Real Answers For Technical SEO Problems: SMX East New York 2011, Day 2!

Sep 15, 2011 | 2,787 views | by Navneet Kaushal
VN:F [1.9.20_1166]
Rating: 5.0/5 (3 votes cast)

The topic of this session of SMX New York 2011 Day 2 is on “Real Answers For Technical SEO Problem”. This session is an interactive session and more of Q and A among the moderators, speakers and audiences. The aim of this session is to find out the root cause of issues and how to get them fixed once and for all.


  • Vanessa Fox, Contributing Editor, Search Engine Land (@vanessafox)

Q&A Moderator:

  • Michael Martin, Senior SEO Strategist, Covario (@googleandblog)


  • Vanessa Fox, Contributing Editor, Search Engine Land (@vanessafox)
  • Todd Nemet, Director, Technical Projects, Nine By Blue (@nemet)

Todd Nemet, Director, Technical Projects, Nine By Blue, begins the session by saying that he has learned about titles at SMX and it does not really matter. So he renamed his. He then said that, we are not going to look at the web site or any of that stuff. Instead, he emphasized to look on things like:

  • Network
  • Web access longs
  • HTTP response codes
  • HTTP response headers and
  • Talk to the network admin/developers

Questions for IT/Developers:

  • Is your load balancing round robin?
  • How do you monitor your site? [Because it's rude to ask "DO you monitor your site?"]
  • Are there are reverse proxies or CDNs in your configuration?
  • Do you do any URL rewriting
  • May I have a sample of your web access log files?

From there he will:

  • Check load balancing
  • Check server latency. Do 10 real quick grabs of the home page and time it.
  • Check network latency: They can see a slow network, packet loss. You’ll want to talk to a network, engineer.
  • Check for duplicate sites to see how many have DNS records

Web access log analysis:
Todd explains this by saying that , “you have browsers that go to a Web server and a bot that goes to a Web server. Every time something is accessed, an entry gets written into a log file.”

He wants to get all the log files from the server. What kind of data is in there?

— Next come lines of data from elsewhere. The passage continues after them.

First-principles data

Compound  Space group  Case  Functional  Remark  Result
O9TeW2  Cmmm  -  PBE  doubtful  directionally averaged hole effective mass (harmonic mean) 1.724 mₑ
AlIn3N4  Pm  +3% (001) biaxial strain, out-of-plane dimension fixed  PBEsol+D3(BJ)  doubtful: the gap is so narrow that the bands may be inverted  directionally averaged hole effective mass (harmonic mean) 0.127 mₑ
Ge2MgO4Zn  P3m1  -  SCAN  -  directionally averaged hole effective mass (harmonic mean) 2.631 mₑ
HfZrTi2O8  C2/m  +0.5% biaxial strain in the (100) plane  r2SCAN  -  directionally averaged hole effective mass (harmonic mean) 1.951 mₑ; strain energy 0.528 meV/atom; average in-plane normal stress (+ tensile, − compressive) 1.632 GPa
Pb2ZrTiO6  P4/mmm  -  PBEsol  -  directionally averaged hole effective mass (harmonic mean) 0.431 mₑ
C2SiTi  P3m1  -  PBEsol  doubtful  directionally averaged hole effective mass (harmonic mean) 2.953 mₑ
Al4N3F3  C2  +2% biaxial strain in the (001) plane, other dimensions held  r2SCAN  -  directionally averaged hole effective mass (harmonic mean) 2.203 mₑ; strain energy 8.471 meV/atom; average in-plane normal stress (+ tensile, − compressive) 6.921 GPa
Mg2CdZn5O8  Cm  -0.5% biaxial strain in the (001) plane  PBEsol  -  directionally averaged hole effective mass (harmonic mean) 0.681 mₑ; strain energy 0.343 meV/atom; average in-plane normal stress (+ tensile, − compressive) -0.771 GPa
GaIn3Te4  Pm  -  r2SCAN+D3(BJ)  -  directionally averaged hole effective mass (harmonic mean) 0.183 mₑ
AgAlO2  P63/mmc  +1.5% (0001) biaxial strain, out-of-plane dimension fixed  PBE+D3(BJ)  doubtful  directionally averaged hole effective mass (harmonic mean) 2.442 mₑ
AlGaInP3  P3m1  (0001) plane strained biaxially by +2%  PBEsol  -  directionally averaged hole effective mass (harmonic mean) 0.213 mₑ; strain energy 8.603 meV/atom; average in-plane normal stress (+ tensile, − compressive) 3.115 GPa
LaO8Sb3  Cm  at the lattice parameters of LaBi3O8  LDA  -  directionally averaged hole effective mass (harmonic mean) 1.298 mₑ
MoS8W3  Imm2  (010) plane strained biaxially by -2%  PBE+D3(BJ)  -  directionally averaged hole effective mass (harmonic mean) 0.752 mₑ; strain energy 13.83 meV/atom; average in-plane normal stress (+ tensile, − compressive) -6.427 GPa
Hf2ZrGeO8  P2  -  r2SCAN  doubtful  directionally averaged hole effective mass (harmonic mean) 4.040 mₑ
Bi2Pb2Se5  P-3m1  -  LDA (VWN)  doubtful: the gap is so narrow that the bands may be inverted  directionally averaged hole effective mass (harmonic mean) 0.174 mₑ
orthorhombic GeN2Zn  -  (001) plane strained biaxially by -3%  PBE  -  directionally averaged hole effective mass (harmonic mean) 0.494 mₑ
Al4GaInN6  P3m1  at 7.5 GPa  PBEsol  -  directionally averaged hole effective mass (harmonic mean) 0.797 mₑ
Li4O5Te  P-1  -  PBEsol  -  directionally averaged hole effective mass (harmonic mean) 2.323 mₑ
Al4BN6Y  P3m1  -  r2SCAN  -  directionally averaged hole effective mass (harmonic mean) 0.910 mₑ
LiPSr  P-62m  -  r2SCAN+rVV10  -  directionally averaged hole effective mass (harmonic mean) 0.334 mₑ
Cd3MnTe4  Pmm2  +4.5% (001) biaxial strain, out-of-plane dimension fixed  LDA  -  directionally averaged hole effective mass (harmonic mean) 0.191 mₑ; maximum spin magnetic moment on a single atom 4.442 μB
monoclinic Ga2S3  -  -  PBEsol  -  directionally averaged hole effective mass (harmonic mean) 0.676 mₑ
SnGe2O6  C2  +2% biaxial strain in the (010) plane  TPSS  doubtful  directionally averaged hole effective mass (harmonic mean) 5.745 mₑ
half-Heusler TaFeSb  F-43m  -  PBE  -  directionally averaged hole effective mass (harmonic mean) 0.957 mₑ; arithmetic mean of the Voigt and Reuss shear moduli 88.72 GPa; E_Hill 227.9 GPa; elastic constant C11 327.9 GPa; elastic constant C12 100.4 GPa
Calculated properties

rhombohedral PdNi7 (11-20) (R-3m), 3.8 Å film
functional: r2SCAN
WF: 4.41 eV

tetragonal YScCu (P4/nmm), neutral missing Cu atom (v_Cu), 24-atom cell
functional: PBEsol
density of states within about 0.4 eV of the Fermi energy: 1.160 states/eV per atom

delta-Al3Ni2 (P-3m1), Pb substituting for Al (11-fold site), 1 in 18
functional: LDA
density of states within about 0.4 eV of the Fermi energy: 0.278 states/eV per atom

rhombohedral ordered Sc0.2In0.6Ga0.2N (11-20) (R3m), 3.4 Å film
functional: PET-OMat-S (machine-learned potential)
surface energy: 1.08 J m⁻²

hexagonal Mn3Ga, Fe on the Ga site (Fe_Ga), 1 in 6
functional: r2SCAN
remark: not the ground state
cell length a: 5.501 Å
c lattice constant: 4.448 Å
average of the 12 shortest interatomic distances from the doping site: 2.704 Å
change in cell volume per atom: 1.099 %

orthorhombic Ca5AuSi2 (Fmmm), Hf on the Ca site (Hf_Ca) (site 2 of 3), 1 in 20
functional: r2SCAN+rVV10+SOC
density of states within about 0.4 eV of the Fermi energy: 0.523 states/eV per atom

orthorhombic TlCdBr3 (001) (Pnma), 22.8 Å film
functional: HSE06
average nearest-neighbor distance ⟨dNN⟩: 2.851 Å
height difference between the highest and lowest nuclei in the film: 22.08 Å
shortest nearest-neighbor distance: 2.666 Å

monoclinic Rb4K2Fe2O5 (Cm), neutral missing O atom (v_O) (site 3 of 3), 26-atom cell
functional: HSE06
calculated widest DOS gap near the Fermi level EF: 1.658 eV
calculated E_LUMO − E_HOMO: 0.314 eV
net magnetic moment of the simulation cell (spin only): 2 Bohr magnetons
largest on-site spin moment: 3.380 Bohr magnetons

γ-GaSe, Re on the Ga site (Re_Ga) (site 2 of 2), 12.5% Re
functional: PBEsol+SOC
calculated widest DOS gap near the Fermi level EF: 0.308 eV
experiment: undoped GaSe (R3m): band gap 2.0 eV

hexagonal Ag3In (P63/mmc)
functional: r2SCAN
cell length a: 5.944 Å
c lattice constant: 4.794 Å

orthorhombic LaCe2In2 (Imm2)
functional: PET-OMat-S (machine-learned potential)
mean atomic volume: 30.4 Å3/atom

monoclinic Ga3Al3NAs5 (Pm), neutral Ga antisite on the Al site (Ga_Al) (next to 1 N), 24-atom cell
functional: HISS
density of states within about 0.4 eV of the Fermi energy: 0.003 states/eV per atom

Q: What does r²SCAN give for Y3HgCd3Ga2 (P-62m)?
A: The Fermi-level DOS including spin-orbit effects is 0.30 per eV per atom.

Q: What does r²SCAN give for tetragonal As1 Ge1 Na1 Rh2 (No. 107)?
A: The number of 4d electrons per rhodium atom in filled states is 8.3, the barycentre of the filled part of the Rh 4d band referenced to the Fermi energy is -3.02 eV, the number of 4s electrons per germanium atom in filled states is 1.5, the barycentre of the filled part of the Ge 4s band referenced to the Fermi energy is -8.98 eV, the number of 4p electrons per germanium atom in filled states is 2.7 and the barycentre of the filled part of the Ge 4p band referenced to the Fermi energy is -3.75 eV.

Q: What does r2SCAN+rVV10 give for tetragonal Cl4 Fr2 Sn1 (No. 139)?
A: The effective mass of holes in the a–b plane is 0.14 m_e.

Q: What does r²SCAN give for cubic Mg1 Ni1 Pt1 Zr1 (No. 216)?
A: The Fermi-level DOS including spin-orbit effects is 0.44 per eV per atom and the cohesive energy with SOC is 4.94 eV per atom.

At the r2SCAN+U level, Sr<sub>4</sub>ScMoO<sub>8</sub> (space group P2/m, monoclinic) shows an electron mass (along a) of 0.61 m_e and an electron mass (along b) of 0.63 m_e.
At the r2SCAN meta-GGA level, BaLa<sub>2</sub>TeO<sub>7</sub> (space group P2<sub>1</sub>/c, monoclinic) shows an electron mass (along b) of 0.70 m_e, an electron mass (at 6° from the normal to the ab plane) of 0.78 m_e and an electron mass (at 6° from a) of 1.4 m_e.
At the r2SCAN+rVV10 level, C6H6O7 (space group P212121) shows an electron mass (along c) of 6.0 m_e, an electron mass (along b) of 6.3 m_e and an electron mass (along a) of 23 m_e.
At the r2SCAN meta-GGA level, Pb<sub>4</sub>Zr<sub>2</sub>Ta<sub>2</sub>O<sub>13</sub> (space group P1, triclinic) shows an electron mass (at 34° from the normal to the ac plane) of 0.37 m_e, an electron mass (at 40° from b) of 0.41 m_e and an electron mass (at 10° from a) of 0.45 m_e.
At the r2SCAN+U level, Li<sub>6</sub>NiO<sub>4</sub> (space group Pmmn, orthorhombic) shows an electron mass (along b) of 5.3 m_e, an electron mass (along a) of 8.3 m_e and an electron mass (along c) of 14 m_e.
At the r2SCAN meta-GGA level, LiCdF<sub>4</sub> (space group P-1, triclinic) shows an electron mass (at 6° from the normal to the ab plane) of 4.0 m_e, an electron mass (at 8° from b) of 22 m_e and an electron mass (at 3° from a) of 39 m_e.
According to r2SCAN meta-GGA, Sr<sub>6</sub>Bi<sub>2</sub>Al<sub>12</sub>O<sub>27</sub> (space group R3, rhombohedral) has an electron mass (in the ab plane) of 2.9 m_e and an electron mass (along c) of 0.91 m_e.
According to r2SCAN+rVV10, NH<sub>4</sub>BAsO<sub>4</sub>F (space group Cc, monoclinic) has an electron mass (along b) of 0.60 m_e, an electron mass (at 9° from [10−1]) of 0.66 m_e and an electron mass (at 29° from the normal to the bc plane) of 0.69 m_e.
Crystal & Space group & Case & Theory & Remark & Result & experimental value \\
\hline
cubic Ag$_{2}$O & Pn$\bar{3}$m, cubic & biaxial ε$_{∥}$ = -1%, (001) plane & PET-OMat-S (machine-learned potential) & without LO-TO splitting & highest-frequency Γ mode without LO–TO splitting 525 1/cm & unstrained Ag2O (Pn-3m): highest zone-centre phonon 540 cm⁻¹ (powder, 300 K, far-infrared absorption) \\
ZrHfO4 & Cmmm & - & PBE & - & density 7.166 g/cm³; average nearest-neighbor distance 2.100 Å; lattice parameter a 6.896 Å; unit cell dimension b 6.911 Å; cell length c 3.245 Å; average Hf-site bond length (6 nearest neighbors) 2.099 Å & - \\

DFT results

With PBEsol, we obtain for a neutral Te-on-Li antisite in LiNbTe2 (P63/mmc) (32-atom cell) (remark: doubtful: the moment doesn't fit the electron count, so bands are partly filled on this k-mesh) a cell spin magnetic moment of 0.895 μB and a highest spin moment of any atom of 0.232 μB.
Calculations on the neutral Ge vacancy (VGe) in Li2CaGe (Fm-3m, #225) (64-atom simulation cell) with r2SCAN yield a mean outward NN displacement Δr around the defect of 0.045 Å and a displacement d_max of the most displaced host atom of 0.113 Å.
With r2SCAN, we obtain for AuCu (I4_1/amd, #141) a computed band gap of 0.00 eV.
Calculations on a neutral La-on-Al antisite (LaAl) in La2Rh3Al (R-3m, #166) (24-atom supercell, referenced to the pure elements) with HSE06 (remark: doubtful: it includes the strain energy of another functional's geometry) yield an E_f of 2.74 eV.
With r2SCAN, we obtain for the neutral Te vacancy (VTe) (next to 2 Ga and 4 In) in In4Ga3Te6Se (P-1, #2) (28-atom simulation cell) a mean outward NN displacement Δr around the defect of -0.555 Å and a displacement d_max of the most displaced host atom of 2.986 Å.
Calculations on MoSTe (Pmmn, #59) with MACE-MPA-0+D3(BJ) (machine-learned potential) yield an atomic volume of 21.8 Å^3/atom.
With PBEsol+DMFT, we obtain for Sc2Mn3Fe (P6_3/mmc, #194) a maximum PM-phase persistent d-shell moment of 0.567 μB and a maximum short-time (τ = 0) d-shell moment of 2.126 μB.
With r2SCAN+D3(BJ), we obtain for Sn substituting for S in 2H-TaS2 (P63/mmc) (6.25% Sn) a lattice parameter along the a axis of 3.303 Å, a c-axis lattice parameter of 11.96 Å, a mean distance between the dopant and its 3 nearest neighbours of 2.662 Å and a volume change per atom of -2.104 %.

First-principles data

formula; space group; case; lab value; method; result
monoclinic Ag₂CdSiSeTe₃; Cm, No. 8; -; -; PET-OMat-S (machine-learned potential); lowest optical phonon at the zone centre (negative if imaginary) 29.29 cm⁻¹
orthorhombic SrCaMgPAs; Cmc2₁, No. 36; -; -; MACE-MPA-0 (machine-learned potential); bulk modulus 47 GPa
β-Ga₂O₃; -; -2% equibiaxial strain in (001); unstrained Ga2O3 (β, C2/m): smallest direct gap 4.9 eV (ARPES); B3PW91; calculated smallest direct gap 4.676 eV
rock-salt LaO; Fm3̄m, No. 225; -1.5% equibiaxial strain in (001); -; TM; "density of states within about 0.2 eV of the Fermi level 0.481 states/eV per atom; mean Fermi velocity 7.321 10⁵ m/s; energy relative to the unstrained cell 7.999 meV/atom; mean in-plane stress, positive in tension -4.979 GPa"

  • IP address and user-agent: Whose doing the crawling?
  • Date: How often are we being crawled?
  • Referrer: What’s the referring inbound link?

The URL being requested.

What are the http response codes?
They have created a web log analyzer where their clients upload web log files and take the relevant fields. In the Excel file you get the bot activity, a hierarchical view of what’s happening, query parameters, reverse DNS, HTTP response codes, etc.

Todd comes up with more examples which are as follows:

  1. He shows an example of crawling inefficiency and a site with about a zillion dynamic sitemaps. For this, Google was spending all its time crawling the million sitemaps and nothing else. Then to fix it, they changed the way sitemaps were generated.
  2. His next example was about a site that was getting badly scraped. What they did was monitor it to block all the bad IPs.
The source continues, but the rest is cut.